T(k,2) = Simpson's rule. T(k,3) = Boole's rule. Each column gains two orders of accuracy.
Monte Carlo Integration
Estimate ∫f(x)dx by random sampling:
∫ₐᵇ f(x)dx ≈ (b-a)/N · Σᵢ f(xᵢ) where xᵢ ~ Uniform(a, b)
Error: O(1/√N) regardless of dimension. Crucial for high-dimensional integrals where deterministic methods fail (curse of dimensionality).

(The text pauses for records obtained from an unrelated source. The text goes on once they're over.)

Simulation summary

orthorhombic Ti₄N₃ (#65), -0.75% uniaxial deformation along [010]
functional: DFT-r2SCAN
volume: 10.7 Å³ per atom

Ga4AlAs3N2 (C2)
functional: DFT-HSE06
lattice constant a: 11.34 Å
lattice constant b: 5.190 Å
lattice constant c: 8.121 Å
density: 5.396 g/cm³
mean distance to the nearest neighbour: 2.110 Å
β of the conventional cell: 134.0 °

trigonal LiAlS₂ (#164)
functional: DFT-r2SCAN
hole mass (harmonic mean over directions): 0.711 m_e

rhombohedral HfSe₂ (#166)
functional: r2SCAN+rVV10
calculated band gap: 0.68 eV
experiment: HfSe2 (P-3m1): band gap 1.13 eV (n-type)

WPtAu (P4/nmm)
functional: MACE-MPA-0 (machine-learned potential)
remark: without LO-TO splitting
top optical phonon: 163 cm⁻¹

tetragonal MgNiPdAl (#139)
functional: TM
energy of formation: -0.55 eV per atom

AlAs
functional: DFT-PBEsol
volume: 22.8 Å³ per atom
experiment: volume 22.67 Å³/atom (diffraction)

CoPt3Al4 (R3), at 1.5 GPa
functional: DFT-r2SCAN
remark: without LO-TO splitting
top optical phonon: 377 cm⁻¹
La2BiSbTe2 (P-4m2, No. 115), neutral Bi on the Te site, 24-atom cell / DFT-PBEsol (remark: doubtful) / total spin magnetic moment of the cell: 0.334 μB / maximum site-projected spin moment: 0.105 μB
YFBr2, neutral Y vacancy in a sheet, 36-atom cell / DFT-r2SCAN / total spin magnetic moment of the cell: 1 μB / maximum site-projected spin moment: 0.197 μB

DFT results

formula & space group & case & theory & remark & result \\
\hline
Zn$_3$Ca$_2$Sr$_2$ & R$\bar{3}$m & neutral Ca interstitial, 28-atom cell & GGA-PBEsol & - & density of states within about 0.4 eV of the Fermi level 0.803 states/eV per atom \\
Sc$_8$SiAs$_3$Te$_4$ & R$\bar{3}$m & - & r2SCAN+SOC & - & density of states within about 0.4 eV of the Fermi level 0.402 states/eV per atom \\
Co$_4$VHf & F$\bar{4}$3m & - & HSE & - & density of states within about 0.4 eV of the Fermi level 0.419 states/eV per atom; spin polarisation near the Fermi level -21.82 %; largest spin moment on one atom 1.684 μB \\
SrLaCu2Sb2 & P-3m1 & Ca substituting for La, 1 in 4 & r2SCAN+SOC & - & density of states within about 0.4 eV of the Fermi level 0.351 states/eV per atom \\
Sn$_3$AlAuAg$_{11}$ & P4/mmm & - & r²SCAN & doubtful & density of states within about 0.4 eV of the Fermi level 0.265 states/eV per atom \\
WPO$_4$F & C2/c & neutral missing F atom, 28-atom cell & r2SCAN+rVV10 & - & density of states within about 0.4 eV of the Fermi level 0.470 states/eV per atom \\
Pb$_2$Ti$_6$O & P$\bar{3}$m1 & Ge substitutional on Pb, 1 in 6 & LDA & - & density of states within about 0.4 eV of the Fermi level 1.021 states/eV per atom \\
Ru$_6$CaP$_4$ & P$\bar{6}$m2 & S substitutional on P (9-fold site), 1 in 12 & r²SCAN & - & density of states within about 0.4 eV of the Fermi level 0.500 states/eV per atom \\
TaZr$_2$HfN$_4$ & P3m1 & neutral missing Ta atom, 32-atom cell & GGA-PBEsol & - & density of states within about 0.4 eV of the Fermi level 0.303 states/eV per atom \\
BaCa3Al8 & Cm & - & HSE & - & density of states within about 0.4 eV of the Fermi level 0.432 states/eV per atom \\
Cu$_9$Ni$_3$Y & P$\bar{1}$ & - & r2SCAN+rVV10 & - & density of states within about 0.4 eV of the Fermi level 0.503 states/eV per atom \\
Nb3Rh & Pm-3n & Sb substituting for Nb, 1 in 24 & BEEF-vdW & - & density of states within about 0.4 eV of the Fermi level 0.917 states/eV per atom \\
* aqueous cleavage of the Si-O bond of Si(CH3)(OH)2-OSiH3 (a cluster model of a low-k organosilicate) by HO2⁻ (keeping its O-O bond), microsolvated by 3 extra waters, 1 mol/L etchant, associative route: ωB97M-V/C-PCM//B3LYP-D4 (remark: this method missed its lab check) G(reactant complex) − G(separated reactants) at 25 °C -15.0 kJ mol⁻¹, free energy of the Si–O bond-forming transition state TS1 relative to the isolated reactants at 25 °C 21.7 kJ mol⁻¹, Gibbs free energy of the intermediate (adduct) relative to the separated reactants at 25 °C 13.0 kJ mol⁻¹, Gibbs free energy of TS2 (Si–O bond cleavage) relative to the separated reactants at 25 °C 45.8 kJ mol⁻¹, Gibbs free energy change from the separated reactants to the product complex at 25 °C -2.2 kJ mol⁻¹
* W-O bond breaking by OH⁻(aq) in WO3 modeled as a WO2(OH)-OWO2OH cluster, 1 further explicit water, etchant at 1 mol/L, hydrolysis: r2SCAN-D4/SMD//B3LYP-D4 (remark: this method missed its lab check; includes the metal's uptake of water; the metal may hold too few waters; with so few waters the separated reactants lie too high, so the etchant seems too reactive; forms with a further bridge, which can be much lower, were left out) G(reactant complex) − G(separated reactants) at 25 °C -122.9 kJ mol⁻¹, Gibbs free energy of activation for W–O bond cleavage at 25 °C relative to the separated reactants -111.5 kJ mol⁻¹, Gibbs free energy change from the separated reactants to the product complex at 25 °C -119.5 kJ mol⁻¹
* hydrolytic cleavage of the silicon–tin bond of the SiGeSn model compound SiH3-SnH3 by H2O in an aqueous medium, pure water, 3 explicit water molecules added, direct reaction, no adduct formed: PBE0-D3(BJ)/SMD//B3LYP-D4 (remark: this method missed its lab check) G(reactant complex) − G(separated reactants) at 25 °C 18.6 kJ mol⁻¹, relative free energy of the first TS at 25 °C (Si–O formation, Si–Sn rupture and H transfer, separated reactants taken as zero) 73.8 kJ mol⁻¹, Gibbs free energy of the intermediate (bond cleaved, new group on the central atom) relative to the separated reactants at 25 °C 52.6 kJ mol⁻¹, Gibbs energy ΔG at 25 °C of transition state 2 (2 hydrogen transfers) referenced to infinitely separated reactants 67.4 kJ mol⁻¹, Gibbs free energy change from the separated reactants to the product complex at 25 °C -19.9 kJ mol⁻¹
* aqueous Si-O scission with HF as the etching species (Si(OSiH3)(OH)2-OSiH3 cluster for SiO2), microsolvated by 2 extra waters, 1 mol/L etchant, associative route: PBE0-D3(BJ)/SMD//B3LYP-D4 (remark: this method missed its lab check) G(reactant complex) − G(separated reactants) at 25 °C 18.7 kJ mol⁻¹, ΔG(separated reactants → TS1) for Si-F formation with 2 H transfers at 25 °C 67.5 kJ mol⁻¹, Gibbs free energy of the first intermediate (adduct) relative to the separated reactants at 25 °C 49.9 kJ mol⁻¹, ΔG(separated reactants → adduct Int2) at 25 °C 45.8 kJ mol⁻¹, Gibbs free energy of TS3 (Si-O bond cleavage) relative to the separated reactants at 25 °C 48.9 kJ mol⁻¹, Gibbs free energy change from the separated reactants to the product complex at 25 °C 12.3 kJ mol⁻¹
* the aqueous cleavage of the Si-C bond of Si(OH)3-CH2Cl (a cluster model of a low-k film, as made or after a plasma) by OH⁻, 3 further explicit waters, etchant at 1 mol/L, associative path: r2SCAN-D4/SMD//B3LYP-D4 (remark: this method missed its lab check) G(reactant complex) − G(separated reactants) at 25 °C -19.6 kJ mol⁻¹, G(TS1) − G(separated reactants) for Si–O bond formation with H transfer at 25 °C 35.2 kJ mol⁻¹, Gibbs free energy of the intermediate (adduct) relative to the separated reactants at 25 °C 12.0 kJ mol⁻¹, ΔG(isolated reactants → transition state 2) for Si–C cleavage accompanied by H transfer at 25 °C 78.2 kJ mol⁻¹, Gibbs free energy change from the separated reactants to the product complex at 25 °C -113.4 kJ mol⁻¹
* Ge(GeH3)2F-GeH3 + F⁻ reaction in water (Ge-Ge cleavage, Ge cluster model), microsolvated by 3 extra waters, 1 mol/L etchant, associative route: ωB97M-V/C-PCM//B3LYP-D4 (remark: this method missed its lab check) G(reactant complex) − G(separated reactants) at 25 °C 43.7 kJ mol⁻¹, Gibbs free energy of the first intermediate (adduct) relative to the separated reactants at 25 °C 12.1 kJ mol⁻¹, ΔG(IM2) relative to isolated reactants (bond cleaved, new group on central atom, T = 25 °C) 103.4 kJ mol⁻¹, Gibbs free energy of TS3 (H transfer) relative to the separated reactants at 25 °C 115.2 kJ mol⁻¹, Gibbs free energy change from the separated reactants to the product complex at 25 °C 12.5 kJ mol⁻¹

Computed values

Task: estimate the r2SCAN+rVV10 with PBEsol's Born charges and ε∞ result for perovskite-type BaTiO3 co-doped on the Ti sublattice with 1 Ga and 1 Nb per 8 formula units (most stable arrangement identified, unstressed, Cm (No. 8), pseudo-cubic frame a ≤ b ≤ c, mechanically clamped monodomain at 0 K) (remark: this method missed its lab check; the cell is polar, so this may be a frozen ferroelectric's response).
Answer: isotropic average of the static dielectric tensor 64.8, static relative permittivity along the a axis 78.6, total (electronic + ionic) dielectric constant along b 78.6 and static relative permittivity along the c axis 37.3

Q: What does rev-vdW-DF2 give for the reaction RuCl2(CO)3* → RuCl(CO)3* + Cl* on Al-terminated RuAl(100) (remark: this method puts whole depositions too far uphill)?
A: The energy of reaction with all species adsorbed separately is -0.76 eV.

Task: estimate the r2SCAN result for B on Si's site next to a vacancy of Si in zinc-blende SiGe (space group F-43m) (an ordered alloy, in its lowest form at each charge) (remark: the spin is unsure; the pair may not be bound; not checked against measurements).
Answer: lowest principal elastic dipole moment at charge -2 and EF = Ev (positive sign: defect expands the lattice) -16.8 eV, intermediate principal value of the force dipole tensor (elastic dipole, positive for dilation of the crystal) in the -2 charge state, EF at the valence band top -15.1 eV and P1 in the -2 charge state for EF = Ev (elastic dipole principal values ordered P1 ≥ P2 ≥ P3, positive for dilatation of the crystal) -10.3 eV

Q: What does PBEsol give for a 2-atom Cu cluster on bare β-Si3N4(0001) (lowest form found, unreacted with the surface) (remark: the same calculation in r2SCAN+rVV10 missed its lab check; the surface is metastable, as it has a lower form)?
A: The island binding energy per atom with respect to well-separated adatoms (> 0 if bound) is 0.11 eV, the single-atom removal energy, referenced to an isolated adatom on the surface is 0.23 eV, the energy per metal atom referenced to the bulk phase of the metal is 0.36 eV and the average binding energy per atom of the supported cluster, free-atom reference (positive = bound) is 3.72 eV.

Task: estimate the optB88-vdW//rev-vdW-DF2 result for IrO(CH2CHCHCH2)(a) → Ir(CH2CHCHCH2)(a) + O(a) on the Ir(211) facet (remark: this method puts whole depositions too far uphill).
Answer: energy of reaction with all species adsorbed separately -0.63 eV

Q: What does r2SCAN+rVV10 give for one Ga atom on free-standing graphene with a six-atom hole (one ring) whose 6 rim atoms are replaced by N (where it lands, in a periodic sheet of 66 atoms)?
A: The work function of the atom-bearing side is 4.04 eV.

Q: What does PBEsol ΔSCF on r2SCAN+rVV10 geometries give for a C atom (bonded to 2 H, C and Zn, and to Hf of the surface) of intact adsorbed ZnEt2 on bare, unpassivated (-111) surface of the monoclinic polymorph of HfO2 (adsorption density 0.76 nm⁻²) (remark: not checked against measurements)?
A: The core-level C 1s binding-energy shift (relative to C bonded to 2 H, C and Zn in gaseous ZnEt2) is -0.81 eV.

Q: What does r2SCAN+rVV10 give for the reaction Mg-O + H2O → Mg-OH + H-O of one molecule with one Mg-O bond in MgSiO3 (amorphous) (at one 1.97 Å bond picked for a low transition state and for a low product, with the attacked Mg bonded to 4 O, and the leaving O to 1 Si and 2 Mg at angles of 91° and 141° to the bond, before the molecule comes) (remark: a learned potential made the glass)?
A: The net atomic charge on the attacked Mg (Bader) is 1.70 e and the leaving O Bader charge is -1.64 e.

Task: estimate the ωB97M-V/C-PCM//B3LYP-D4 result for the transformation of Mo(O)2(OH)(OMo(O)2(OH)) into Mo(O)2(OH)2 and Mo(O)2(OH)(OOH) by reaction with H2O2 under aqueous conditions (1 M undissociated species in pure water, implicit solvent only) (remark: checked against only a few measurements).
Answer: reaction Gibbs energy ΔrG at 25 °C 11.2 kJ mol⁻¹

Task: estimate the LAK with a full core hole on r2SCAN geometries result for an O atom (neighbours Zn at 1.92 Å (which has 5 O), Zn at 1.98 Å (5 O), Zn at 2.01 Å (4 O), In at 2.19 Å (5 O)) in a-InGaZnO (In:Ga:Zn = 1:1:2) (no defects, quench #3, broadening = 1 eV, energy calibrated to expt. ZnO peak) (remark: such values missed their lab check; a learned potential made the glass).
Answer: oxygen K-edge photoabsorption onset (defined by σ reaching 0.25 Mb) 531.90 eV, normalized first moment of the O K-edge XAS spectrum over 528–548 eV 538.72 eV, photon energy of the 1st of 3 absorption maxima at the oxygen K edge 534.9 eV, O K-edge absorption peak energy (2nd of 3 peaks) 537.4 eV and photon energy at the 3rd of 3 O K-edge absorption maxima 539.8 eV

Task: estimate the rev-vdW-DF2 result for the dissociation step *SiCl2(CH3)2 → *SiCl2CH3 + *CH3 on the (0001) facet of Ru (remark: this method missed its lab check; the path may rise further; only an estimate, as no saddle converged; further bonds break past the saddle).
Answer: activation energy (Ea) relative to the adsorbed reactant state 0.24 eV and transition-state energy relative to the gas-phase reactant -0.47 eV

Task: estimate the r2SCAN+rVV10 result for Cl-covered Mo(110) at a coverage of 4.8 Cl atoms/nm², starting from the clean surface (A = 0.84 nm² per surface cell).
Answer: number of back bonds broken in the simulation cell 0.0

Task: estimate the r2SCAN result for B1 LaSb (r2SCAN-optimized geometry) (remark: without dispersion, so weakly bound layers or chains may lie too far apart; its Fermi surface is small, so slight doping could change this greatly).
Answer: product of bulk resistivity and electron mean free path, ρ₀λ, for constant mean free path 306 ×10⁻¹⁶ Ω m²

Task: estimate the DD-PBE0 result for O interstitial in amorphous In-Ga-Zn-O (In:Ga:Zn = 5:1:6) (at a site where it rests at charge 0 as a peroxide ion, with O bonded to Zn at 2.15 Å, In at 2.26 Å, Zn at 2.45 Å, and O bonded to Zn at 2.01 Å, In at 2.23 Å, Ga at 2.32 Å) (remark: a learned potential made the glass; not checked against measurements, and a related check on crystals missed; a single hole may be bound too weakly; one site in one model; includes a lasting rearrangement of the glass).
Answer: E_CBM - E(−/0) 0.06 eV, E_CBM - E(2−/−) 1.43 eV, acceptor ionization energy (−/0) 2.79 eV and E(2−/−) - E_VBM 1.43 eV

Task: estimate the r2SCAN+rVV10//rev-vdW-DF2 result for the AlH2* + NiCl2* → AlH2Cl* + NiCl* step on the (110) surface of NiAl with mixed Al/Ni termination (remark: this method puts whole depositions too far uphill).
Answer: energy of reaction with all species adsorbed separately -0.36 eV

Task: estimate the r2SCAN+rVV10 result for the reaction [C4H3N]H* + Hf(NMe2)4 → [C4H3N]Hf(NMe2)3* + HNMe2 (Hf(NMe2)4 = tetrakis(dimethylamido)hafnium) at a full inhibitor layer of pyrrole (bound by pyrrole → C4H4N* + ½ H2; 4.7 per nm²), less one molecule per cell, on clean (110) surface of tungsten (slab cell with a surface area of 1.48 nm²) (remark: not checked against measurements).
Answer: ΔE‡ relative to the separated reactants -0.94 eV, Ea from the adsorbed state 0.24 eV, adsorbed-product state energy with respect to the isolated reactants -1.42 eV and energy of the separated products relative to the separated reactants -1.21 eV

Q: What does r2SCAN ΔSCF on r2SCAN+rVV10 geometries give for a C atom (bonded to H and 2 C) of intact adsorbed acetylacetone (enol) on pristine copper (111) substrate (adsorption density 1.14 nm⁻²) (remark: its lab check passed, but had no case like this)?
A: The C 1s core-level binding energy relative to EF (calibrated against one experimental peak) is 284.39 eV.

Task: estimate the r2SCAN+rVV10 result for the antipolar Pbca phase of HfO2 with Ca substituted on 3.12% of the cation sites and 1.56% of the O sites vacant for charge compensation (on a (111) polar-phase template at -1% epitaxial strain, in its own energetically favored orientation, one Hf31CaO63 quasirandom configuration) (remark: not checked against measurements).
Answer: pseudocubic short-axis length 4.986 Å, intermediate pseudocubic lattice parameter 5.051 Å and longest edge of the pseudocubic cell 5.212 Å

Q: What does r2SCAN+rVV10 give for polar orthorhombic (Pca21) Hf0.5Zr0.5O2 with S on 3.12% of the anion sites (fully relaxed, one Hf16Zr16O62S2 special quasirandom structure (SQS), single-domain, x_1 along the long axis and x_3 along P, with P referenced to fluorite) (remark: not checked against measurements)?
A: The elastic stiffness coefficient c11 (Voigt notation) is 386 GPa, the elastic stiffness coefficient c22 (Voigt notation) is 369 GPa, the elastic stiffness coefficient c33 (Voigt notation) is 351 GPa, the elastic stiffness coefficient c23 (Voigt notation) is 127 GPa, the elastic stiffness coefficient c13 (Voigt notation) is 111 GPa and the elastic stiffness coefficient c12 (Voigt notation) is 162 GPa.

Task: estimate the r2SCAN + transition-state theory result for hydrogen interstitial (H_i) in amorphous InGaZnO4 (number of atoms: 168, sample index: 6) (remark: a learned potential made the glass; the activation energy is too high, to judge by measurements).
Answer: activation energy of the defect's diffusivity at charge +1, 100 to 400 °C 1.36 eV and log10 of the pre-exponential factor of the diffusion coefficient in cm²/s, q = +1, from 100 to 400 °C -1.7

Task: estimate the r2SCAN result for crystalline silicon (Fd-3m) with 2.3×10²⁰ cm⁻³ of arsenic impurities occupying 0.463% of the lattice sites (neutral dopants in a periodic supercell, undoped r2SCAN lattice parameters, without SOC) (remark: the same calculation in HSE06 missed its lab check).
Answer: m*_opt (undoped host, rigid bands, same electron concentration) 0.308 m_e and unscreened plasmon energy of the undoped host at matched electron density in the rigid-band approximation (RBA) 1.01 eV

Q: What does B2GP-PLYP-D3(BJ)//ωB97X-D3(BJ) give for gaseous CoBr3 (name: cobalt tribromide) (remark: the triplet is spin-contaminated, so the true gap may differ much)?
A: The spin-state splitting E_triplet − E_quintet (no ZPE) is 0.51 eV.

Q: What does scalar-relativistic r2SCAN give for a free pair of neutral barium and lanthanum atoms (most stable electronic state found within the spin-unrestricted approach)?
A: The ⟨S²⟩(R = 1.4 Å) is 8.76, the ⟨S²⟩(R = 1.5 Å) is 8.76, the ⟨S²⟩(R = 1.6 Å) is 8.76, the ⟨S²⟩(R = 1.8 Å) is 3.76, the ⟨S²⟩(R = 2 Å) is 3.76 and the ⟨S²⟩(R = 2.2 Å) is 3.77.

Task: estimate the DD-RSH-CAM result for a N atom occupying an O lattice site (N_O) in orthorhombic HfZrO4 (space group #65) (Wyckoff site 4g with 1 Hf and 2 Zr neighbors at an average distance of 2.10 Å) (remark: this method missed its lab check).
Answer: acceptor ionization energy (−/0) 2.76 eV and E_CBM - E(−/0) 3.69 eV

Importance sampling: Sample from a distribution q(x) concentrated where f is large:
∫ f(x)dx = ∫ (f(x)/q(x)) · q(x)dx ≈ (1/N) Σ f(xᵢ)/q(xᵢ)
Reduces variance.
Quasi-Monte Carlo: Use low-discrepancy sequences (Halton, Sobol) instead of random points. Achieves O(1/N) or better (vs O(1/√N) for random).
Multi-Dimensional Integration
Product rules: Tensor product of 1D rules. n^d points for d dimensions — exponential growth!
Sparse grids (Smolyak): Reduce the number of points from n^d to O(n(log n)^(d-1)). Practical for d ≤ 10-20.
Monte Carlo: Error O(1/√N) independent of d. The only practical choice for d ≫ 10.
Applications in CS
- Machine learning: Gradient computation (automatic differentiation preferred over finite differences). Numerical integration in Bayesian inference (MCMC, variational).
- Computer graphics: Integrating lighting equations (Monte Carlo path tracing). Importance sampling for noise reduction.
- Scientific computing: Solving PDEs (finite differences for spatial derivatives). Quadrature for finite element methods.
- Signal processing: Numerical Fourier transform. Filter coefficient computation.
- Finance: Option pricing via Monte Carlo. Greeks (sensitivities) via finite differences.
- Physics simulation: Numerical integration of forces, energy computation.
- Probabilistic programming: Computing expectations, marginal likelihoods, evidence.